• [Required action]:
Pull out of the data below the stretch of lines bounded by the one containing "substitution energy: 0.19 eV" and the one containing "largest spin moment on one atom: 0.314 μB", both bounds included, unchanged.

Dataset entries
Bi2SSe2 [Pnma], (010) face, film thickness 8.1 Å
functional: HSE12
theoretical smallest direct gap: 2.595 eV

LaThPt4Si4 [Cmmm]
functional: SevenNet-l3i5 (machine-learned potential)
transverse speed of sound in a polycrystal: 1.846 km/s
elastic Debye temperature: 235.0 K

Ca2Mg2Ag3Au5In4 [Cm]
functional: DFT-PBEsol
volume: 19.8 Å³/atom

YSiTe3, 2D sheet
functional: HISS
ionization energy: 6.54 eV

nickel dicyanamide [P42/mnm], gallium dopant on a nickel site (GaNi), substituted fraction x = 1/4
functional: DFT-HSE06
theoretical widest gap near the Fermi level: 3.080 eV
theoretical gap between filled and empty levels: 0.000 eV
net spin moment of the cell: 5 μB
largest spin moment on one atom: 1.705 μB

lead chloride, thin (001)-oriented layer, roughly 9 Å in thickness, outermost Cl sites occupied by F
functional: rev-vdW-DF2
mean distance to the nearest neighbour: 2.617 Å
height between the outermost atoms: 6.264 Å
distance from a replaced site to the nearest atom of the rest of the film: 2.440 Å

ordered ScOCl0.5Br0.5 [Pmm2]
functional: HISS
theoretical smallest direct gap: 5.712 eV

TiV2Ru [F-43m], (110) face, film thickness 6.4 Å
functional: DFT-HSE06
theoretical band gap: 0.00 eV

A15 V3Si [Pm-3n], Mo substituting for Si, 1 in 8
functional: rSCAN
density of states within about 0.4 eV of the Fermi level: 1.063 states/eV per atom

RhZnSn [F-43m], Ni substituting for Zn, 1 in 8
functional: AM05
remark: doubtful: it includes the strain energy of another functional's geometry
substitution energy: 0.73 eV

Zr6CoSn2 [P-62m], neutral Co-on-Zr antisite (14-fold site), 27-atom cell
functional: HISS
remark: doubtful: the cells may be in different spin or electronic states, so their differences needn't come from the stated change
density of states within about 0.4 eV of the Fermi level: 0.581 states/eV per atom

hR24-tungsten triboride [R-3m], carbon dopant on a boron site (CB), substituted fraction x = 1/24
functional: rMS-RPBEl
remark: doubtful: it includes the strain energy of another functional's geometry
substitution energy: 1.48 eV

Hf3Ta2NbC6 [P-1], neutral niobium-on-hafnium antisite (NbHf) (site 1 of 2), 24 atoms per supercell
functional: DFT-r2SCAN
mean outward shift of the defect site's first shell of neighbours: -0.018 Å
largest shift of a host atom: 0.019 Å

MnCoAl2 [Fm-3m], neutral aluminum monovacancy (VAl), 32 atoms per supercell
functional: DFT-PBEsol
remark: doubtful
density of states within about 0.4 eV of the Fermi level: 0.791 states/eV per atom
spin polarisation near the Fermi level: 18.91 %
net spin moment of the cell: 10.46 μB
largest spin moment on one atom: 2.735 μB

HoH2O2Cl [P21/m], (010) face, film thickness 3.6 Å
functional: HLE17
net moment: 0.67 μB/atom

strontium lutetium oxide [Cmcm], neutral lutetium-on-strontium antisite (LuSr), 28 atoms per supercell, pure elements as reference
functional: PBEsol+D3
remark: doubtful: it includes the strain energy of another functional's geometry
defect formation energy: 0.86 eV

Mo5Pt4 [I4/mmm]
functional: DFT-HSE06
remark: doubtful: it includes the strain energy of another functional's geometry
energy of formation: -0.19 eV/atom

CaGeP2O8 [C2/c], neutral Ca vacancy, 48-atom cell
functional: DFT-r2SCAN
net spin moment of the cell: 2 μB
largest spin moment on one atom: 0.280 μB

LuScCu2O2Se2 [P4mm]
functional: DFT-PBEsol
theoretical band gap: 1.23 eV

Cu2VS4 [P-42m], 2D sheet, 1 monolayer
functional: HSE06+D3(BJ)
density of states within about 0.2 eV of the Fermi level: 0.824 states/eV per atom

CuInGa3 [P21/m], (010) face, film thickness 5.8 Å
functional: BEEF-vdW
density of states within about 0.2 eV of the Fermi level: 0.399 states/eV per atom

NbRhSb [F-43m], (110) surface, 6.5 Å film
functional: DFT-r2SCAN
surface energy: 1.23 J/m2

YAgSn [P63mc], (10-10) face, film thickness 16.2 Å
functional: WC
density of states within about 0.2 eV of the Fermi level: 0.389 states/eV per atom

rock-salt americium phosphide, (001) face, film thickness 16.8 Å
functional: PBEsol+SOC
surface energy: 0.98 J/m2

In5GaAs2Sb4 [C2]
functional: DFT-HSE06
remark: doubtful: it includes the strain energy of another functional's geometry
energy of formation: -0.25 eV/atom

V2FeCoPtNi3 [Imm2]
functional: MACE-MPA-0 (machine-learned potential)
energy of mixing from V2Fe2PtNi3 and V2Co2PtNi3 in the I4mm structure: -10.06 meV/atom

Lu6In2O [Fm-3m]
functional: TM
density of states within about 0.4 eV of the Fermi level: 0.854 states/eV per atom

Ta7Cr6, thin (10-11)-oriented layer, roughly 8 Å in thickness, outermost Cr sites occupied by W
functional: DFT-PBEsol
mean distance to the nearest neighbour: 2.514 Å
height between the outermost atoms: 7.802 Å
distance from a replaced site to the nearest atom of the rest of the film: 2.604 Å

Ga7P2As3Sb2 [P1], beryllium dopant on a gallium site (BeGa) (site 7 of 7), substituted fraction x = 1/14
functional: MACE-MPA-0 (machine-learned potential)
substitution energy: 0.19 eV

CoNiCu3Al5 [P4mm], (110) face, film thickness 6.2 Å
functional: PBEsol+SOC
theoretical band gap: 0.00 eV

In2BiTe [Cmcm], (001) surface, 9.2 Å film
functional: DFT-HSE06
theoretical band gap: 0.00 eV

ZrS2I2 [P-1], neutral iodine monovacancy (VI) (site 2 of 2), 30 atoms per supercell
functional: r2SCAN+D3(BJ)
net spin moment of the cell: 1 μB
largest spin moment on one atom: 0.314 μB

--

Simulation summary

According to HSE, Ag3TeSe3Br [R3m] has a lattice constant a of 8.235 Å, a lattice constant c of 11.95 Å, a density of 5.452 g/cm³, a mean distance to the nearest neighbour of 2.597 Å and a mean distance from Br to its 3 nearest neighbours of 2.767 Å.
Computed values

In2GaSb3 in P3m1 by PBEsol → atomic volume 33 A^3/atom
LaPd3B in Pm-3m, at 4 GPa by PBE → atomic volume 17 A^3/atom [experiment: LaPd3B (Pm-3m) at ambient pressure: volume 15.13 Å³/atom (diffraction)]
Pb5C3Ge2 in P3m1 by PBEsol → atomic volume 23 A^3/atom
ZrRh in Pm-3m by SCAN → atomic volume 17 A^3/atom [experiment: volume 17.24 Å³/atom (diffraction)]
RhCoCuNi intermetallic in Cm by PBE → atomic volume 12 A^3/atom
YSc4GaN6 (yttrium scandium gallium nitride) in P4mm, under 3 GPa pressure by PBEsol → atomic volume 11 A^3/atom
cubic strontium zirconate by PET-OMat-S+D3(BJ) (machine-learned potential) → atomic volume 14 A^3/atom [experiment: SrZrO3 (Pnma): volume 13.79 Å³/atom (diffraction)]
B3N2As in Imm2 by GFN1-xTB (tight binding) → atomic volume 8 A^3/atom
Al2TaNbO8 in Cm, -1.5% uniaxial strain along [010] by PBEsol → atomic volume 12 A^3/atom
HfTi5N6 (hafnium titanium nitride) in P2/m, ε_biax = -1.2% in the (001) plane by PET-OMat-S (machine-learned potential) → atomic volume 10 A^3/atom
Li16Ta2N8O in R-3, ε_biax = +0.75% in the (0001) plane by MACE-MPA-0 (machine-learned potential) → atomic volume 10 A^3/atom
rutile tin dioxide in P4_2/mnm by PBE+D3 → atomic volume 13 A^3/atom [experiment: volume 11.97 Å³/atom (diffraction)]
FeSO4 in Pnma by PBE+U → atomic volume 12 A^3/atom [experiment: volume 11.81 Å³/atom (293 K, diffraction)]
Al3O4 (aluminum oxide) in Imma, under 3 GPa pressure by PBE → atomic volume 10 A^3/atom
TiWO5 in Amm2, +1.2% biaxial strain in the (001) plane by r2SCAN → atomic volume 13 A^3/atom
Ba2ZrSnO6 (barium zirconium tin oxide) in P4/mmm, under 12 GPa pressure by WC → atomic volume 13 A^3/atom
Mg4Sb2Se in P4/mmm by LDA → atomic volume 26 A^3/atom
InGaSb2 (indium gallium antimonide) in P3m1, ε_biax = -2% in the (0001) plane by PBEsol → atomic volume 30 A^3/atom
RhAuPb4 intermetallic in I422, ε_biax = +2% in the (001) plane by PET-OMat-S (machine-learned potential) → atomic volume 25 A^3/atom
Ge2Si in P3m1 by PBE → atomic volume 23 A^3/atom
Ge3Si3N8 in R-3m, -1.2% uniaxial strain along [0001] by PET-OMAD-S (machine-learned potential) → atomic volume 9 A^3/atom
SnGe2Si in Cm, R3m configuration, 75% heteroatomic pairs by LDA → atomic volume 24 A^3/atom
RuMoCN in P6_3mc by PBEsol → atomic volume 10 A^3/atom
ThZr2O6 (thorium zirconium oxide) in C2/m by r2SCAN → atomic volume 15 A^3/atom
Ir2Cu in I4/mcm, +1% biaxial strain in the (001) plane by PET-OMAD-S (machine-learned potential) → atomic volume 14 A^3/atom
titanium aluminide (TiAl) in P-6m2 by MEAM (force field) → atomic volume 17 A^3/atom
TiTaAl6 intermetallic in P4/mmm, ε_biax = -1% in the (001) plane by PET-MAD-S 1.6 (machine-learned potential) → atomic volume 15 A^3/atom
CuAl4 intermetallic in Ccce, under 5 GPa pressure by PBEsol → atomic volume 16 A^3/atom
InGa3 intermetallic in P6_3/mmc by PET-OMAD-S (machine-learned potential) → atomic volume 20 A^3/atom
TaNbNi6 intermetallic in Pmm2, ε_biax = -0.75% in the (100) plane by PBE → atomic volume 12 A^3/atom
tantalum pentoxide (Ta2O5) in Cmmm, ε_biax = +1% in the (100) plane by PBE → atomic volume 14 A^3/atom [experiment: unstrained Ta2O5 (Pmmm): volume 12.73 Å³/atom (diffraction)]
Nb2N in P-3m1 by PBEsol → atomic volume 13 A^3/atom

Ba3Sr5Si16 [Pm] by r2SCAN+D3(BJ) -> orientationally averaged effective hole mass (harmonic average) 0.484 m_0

• [Your solution]:
substitution energy: 0.19 eV

CoNiCu3Al5 [P4mm], (110) face, film thickness 6.2 Å
functional: PBEsol+SOC
theoretical band gap: 0.00 eV

In2BiTe [Cmcm], (001) surface, 9.2 Å film
functional: DFT-HSE06
theoretical band gap: 0.00 eV

ZrS2I2 [P-1], neutral iodine monovacancy (VI) (site 2 of 2), 30 atoms per supercell
functional: r2SCAN+D3(BJ)
net spin moment of the cell: 1 μB
largest spin moment on one atom: 0.314 μB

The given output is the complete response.